[Work to complete]
The data below holds a line containing "Answer: highest optical phonon frequency at Γ 251" and a line containing "Answer: atomic volume 12.4 Å^3/atom"; please quote exactly those two lines and every line between them, and nothing else.

Dataset entries:
* * * * * * * * *

DFT results

Task: estimate the r²SCAN result for fluorine incorporated interstitially at the coincidence phase boundary between (111)-oriented Al3Sc and (0001)-oriented ruthenium (areal solute density 1/0.87 nm⁻², commensurate 3:13 surface cells, θ = 16.1°, ε(Ru) = 2.7%, 2.7%) (remark: not checked against measurements; an idealized interface, with no sites tried inside the Ru; the conductor would break within itself first).
Answer: free-surface segregation energy from an interstitial site in bulk Al3Sc (negative if bound) (solute on the Ru fracture surface) -1.24 eV

Task: estimate the r²SCAN result for B interstitial at the coincidence-site-lattice interface between Al3Sc(111) and Ta-terminated TaN(0001) with the WC structure (Γ = 1/0.87 atoms/nm², 1:4 interface supercell, twisted by 0°, TaN lattice strained -1.6% and -1.6%) (remark: not checked against measurements; an idealized interface, with no sites tried inside the TaN; the host has moments that may be an artifact; the conductor would break within itself first).
Answer: EFS^seg, bulk Al3Sc interstitial site to TaN fracture surface (negative if bound) -1.46 eV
Computed values

Task: estimate the r2SCAN result for La3Y3Zn3Mg2Al in Imm2.
Answer: enthalpy of formation -0.26 eV atom⁻¹

Task: estimate the LDA result for Rb2TiBr2Cl4 in I4/mmm (remark: doubtful: it includes the strain energy of another functional's geometry).
Answer: enthalpy of formation -1.93 eV atom⁻¹

Task: estimate the LDA result for CsBC in P6_3/mmc.
Answer: 589 nm reflectivity 30.45 %, absorption index k at 589 nm 1.139 and absorption index k at 193 nm 0.841

Task: estimate the HSE06 result for MnPtCu2 in I4/mmm.
Answer: enthalpy of formation -0.37 eV atom⁻¹

Task: estimate the PBEsol result for Mo2Ru3Al2Rh in Amm2 (remark: without LO-TO splitting).
Answer: highest optical phonon frequency at Γ 397 cm⁻¹

Task: estimate the MACE-MPA-0 (machine-learned potential) result for TiCr5Ga2 in P-4m2 (remark: without LO-TO splitting).
Answer: highest optical phonon frequency at Γ 251 cm⁻¹

Task: estimate the r2SCAN result for LiRhS2 in P-3m1.
Answer: low-frequency dielectric constant 16.6

Task: estimate the PET-OMat-S (machine-learned potential) result for Cu5Ga in Cmmm (+2% isotropic strain within the (001) plane).
Answer: atomic volume 12.4 Å^3/atom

Formula; Space group; Method; Theoretical VBM–CBM gap [eV]
MgAuO2; P-1; HSE; 2.00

Simulation summary

compound  space group  method  result
BaY(BO3)2  R-3  DFT (r2SCAN)  ε$_{2}$ at 3 eV excluding the intraband (Drude) term 0.00; ε$_{2}$ at 5 eV excluding the intraband (Drude) term 0.10
Lu$_{5}$Re$_{2}$C$_{7}$  Cmmm  DFT (r2SCAN)  ρ × λ (worst axis) 126 ×10⁻¹⁶ Ω m²
HfMnFe  Imma  DFT (r2SCAN)  Hf 5d orbital occupancy per atom 3.2; centroid of the occupied Hf 5d PDOS (E$_{F}$ = 0) -1.99 eV; Mn 3d orbital occupancy per atom 5.8; centroid of the occupied Mn 3d PDOS (E$_{F}$ = 0) -1.80 eV; Fe 3d orbital occupancy per atom 6.8; centroid of the occupied Fe 3d PDOS (E$_{F}$ = 0) -1.93 eV
IrVTe$_{4}$  Cm  r2SCAN+rVV10  stiffness coefficient c$_{11}$ 49.8 GPa; stiffness coefficient c$_{12}$ 30.9 GPa; stiffness coefficient c$_{13}$ 22.9 GPa; stiffness coefficient c$_{22}$ 112 GPa; stiffness coefficient c$_{23}$ 25.3 GPa; stiffness coefficient c$_{33}$ 102 GPa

Computed values

Formula & Symmetry & System & Method & Calculated energy gap [eV] & measured \\
\hline
Ge5SSe4 & C2/m & - & hybrid DFT (HSE06) & 0.16 & - \\
CuS & Fm-3m & - & hybrid DFT (HSE06) & 0.00 & - \\
Ca$_2$Cd$_3$Se$_4$Te & Cm, No. 8 & - & DFT-LDA & 0.50 & - \\
tin vanadium telluride (SnVTe$_4$) & P$\bar{6}$m2, No. 187 & - & TASK & 0.00 & - \\
tetragonal barium titanate & P4mm, No. 99 & - & HISS & 4.11 & band gap = 3.3 eV (tetragonal) \\
intermetallic Ti$_3$Cu$_2$Pd & P4/mmm, No. 123 & - & hybrid DFT (HSE06) & 0.00 & - \\
hafnium titanium nitride (HfTi$_2$N) & Cmmm, No. 65 & - & PBEsol+DMFT & 0.00 & - \\
intermetallic Zn$_2$Cu & P4/nmm, No. 129 & -1.2% (001) biaxial strain & DFT (r2SCAN) & 0.00 & - \\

First-principles data

Formula; Case; Functional; Remark; Net Ru growth per cycle (300 °C) [atoms/nm²]
thermal ALD of Ru on Ru(0001) from Ru(cymene)(tmm), then CH3CH2I, then H2; doses: 10 Pa for 2 s then 100 Pa for 10 s then 100 Pa for 10 s, with 5 s purges, cymene: p-cymene, tmm: trimethylenemethane; a mean-field microkinetic model on r2SCAN+rVV10//rev-vdW-DF2 (worse than guessing on published processes); "this model missed its lab check; the model has no sink for the precursor's carbon, so any that stays limits growth; self-limited growth, with solid C favoured"; 0.41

First-principles data

monoclinic V$_{2}$O$_{3}$ by r2SCANh => calculated band gap 1.4 eV [measured: band gap 0.6 eV (at an unstated temperature)]
Cu3RuO4 (C2/m) by r2SCANh => calculated band gap 0.9 eV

Calculated properties

Task: estimate the r2SCAN with spin-orbit coupling, by independent particles and with the shift to HSE06's gap, at 589 nm result for trigonal Cs3Sb2Br9 (space group P-3m1, No. 164) (gap: HSE06, wavelength: 589, thickness: 500).
Answer: refractive index at 589 nm including spin-orbit coupling (for photon energies below the direct gap) 2.39 and birefringence at 589 nm (if below the direct band gap, with SOC) 0.001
| Crystal | Symmetry | System | Method | Remark | Result |
|---|---|---|---|---|---|
| orthorhombic cadmium metatitanate | Pnma | under uniaxial strain of -1.6% in the [001] direction | GGA-PBEsol | - | lowest photon energy hν with α ≥ 10 μm⁻¹ 2.610 eV; spectral reflectance at 589 nm 26.52 %; optical constant n at 589 nm 3.123; Im(ñ) at 589 nm 0.000; optical constant n at 193 nm 2.022; Im(ñ) at 193 nm 1.227 |
| tetragonal BiGaCo2Nb2 | I-42d | - | GGA-PBEsol | doubtful: two programs disagree under PBEsol | electron band mass 0.44 mₑ |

We ran evGW0@r2SCAN on Ba₂PbSrO₄ (barium lead strontium oxide) (No. 123) and found that its calculated band-gap energy is 2.2 eV.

Formula	Space group	Theory	Theoretical minimum direct band gap [eV]	Theoretical band gap with SOC [eV]	Mass density [g/cc]	Decomposition energy ΔEd (compound minus competing phases) [meV per atom]
La3BiO6	R-3	HSE06	3.97	3.49	6.66	59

Compound	Space group	System	Method	Remark	Result	observed
Cu1 Ni1 Sc1 Sn1	No. 216	-	DFT (PBEsol)	-	electronic density of states near the Fermi level (within about 0.2 eV) 0.416 states/eV per atom; average vF 4.390 10⁵ m/s; modulus of rigidity (Hill average) 49.00 GPa; Young's modulus E in the Hill approximation 130.5 GPa; stiffness matrix element C11 162.2 GPa; stiffness matrix element C12 113.3 GPa	-
HgGa2Se2	R-3m	-	PET-OMat-S (machine-learned potential)	doubtful: it relaxed to a cell whose proportions differ from the given one's by over 8%	modulus of rigidity (Hill average) 6.52 GPa; Young's modulus E in the Hill approximation 16.24 GPa; Poisson's ratio (Voigt–Reuss–Hill average) 0.245	-
La4 Pd3 Pt3 Sr2	No. 139	-	PET-MAD-S 1.6 (machine-learned potential)	-	bulk modulus B0 62 GPa	-
Pt2 S1 Se5 Zr1	No. 156	-	HSE06+D3(BJ)	-	computed minimum vertical band gap 1.320 eV	-
In2 S1 Sb2 Se1 Te4	No. 8	-	HSE06+D3(BJ)	-	volume per atom 28 Å3/atom	-
Mg2PbGeSb4	I-4	-	MACE-MPA-0 (machine-learned potential)	-	modulus of rigidity (Hill average) 8.74 GPa; Young's modulus E in the Hill approximation 24.49 GPa; stiffness matrix element C11 50.18 GPa; stiffness matrix element C12 37.50 GPa; stiffness matrix element C13 36.28 GPa; stiffness matrix element C33 48.50 GPa	-
Mg1 Sr2 Zn1	No. 123	+3.38% [100]/[001] shear strain	hybrid DFT (HSE06)	-	lowest q = 0 optical phonon frequency ν_opt (minus sign if imaginary) 74.79 cm-1	-
Ag1 Br5 Pb2	No. 15	under 2 GPa	DFT (r2SCAN)	-	volume per atom 28 Å3/atom	Ag1 Br5 Pb2 (C2/c) at ambient pressure: volume 29.22 Å³/atom (diffraction)
Al3 Ga1 P2 Sb2	No. 8	-	PET-OMat-S (machine-learned potential)	-	enthalpy of formation -0.3 eV/atom	-
Sc2 Se1 Te1	No. 166	-	DFT (r2SCAN)	-	mass density 5.387 g cm⁻³; mean nearest-neighbour distance 2.769 Å; lattice parameter along the a axis 4.001 Å; cell parameter along the c axis 19.78 Å; Te-site bond length averaged over the 6 nearest neighbours 2.999 Å	-
RbCdP	P63/mmc	-	vdW-DF3-opt1	-	enthalpy of formation -0.4 eV/atom	-
Ag1 Lu1 Se2	No. 10	-	DFT (LDA)	-	effective mass of electrons 0.14 m0	-
Cr2 V3 W7	No. 71	-	DFT (r2SCAN)	-	electronic density of states near the Fermi level (within about 0.4 eV) 0.492 states/eV per atom	-
In3GaP3Sb	R3m	+1.5% uniaxial strain along [1-100]	PET-OMat-S (machine-learned potential)	without LO-TO splitting	maximum zone-center phonon frequency (no LO-TO splitting) 331 cm-1	-
Al2 As3 In6 Sb5	No. 8	-	PET-OMat-S (machine-learned potential)	-	volume per atom 32 Å3/atom	-
LaAg2	I4/mmm	-	hybrid DFT (HSE06)	-	electronic density of states near the Fermi level (within about 0.2 eV) 0.475 states/eV per atom; average vF 6.218 10⁵ m/s	-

* * * * * * * * *

[Final answer]
Answer: highest optical phonon frequency at Γ 251 cm⁻¹

Task: estimate the r2SCAN result for LiRhS2 in P-3m1.
Answer: low-frequency dielectric constant 16.6

Task: estimate the PET-OMat-S (machine-learned potential) result for Cu5Ga in Cmmm (+2% isotropic strain within the (001) plane).
Answer: atomic volume 12.4 Å^3/atom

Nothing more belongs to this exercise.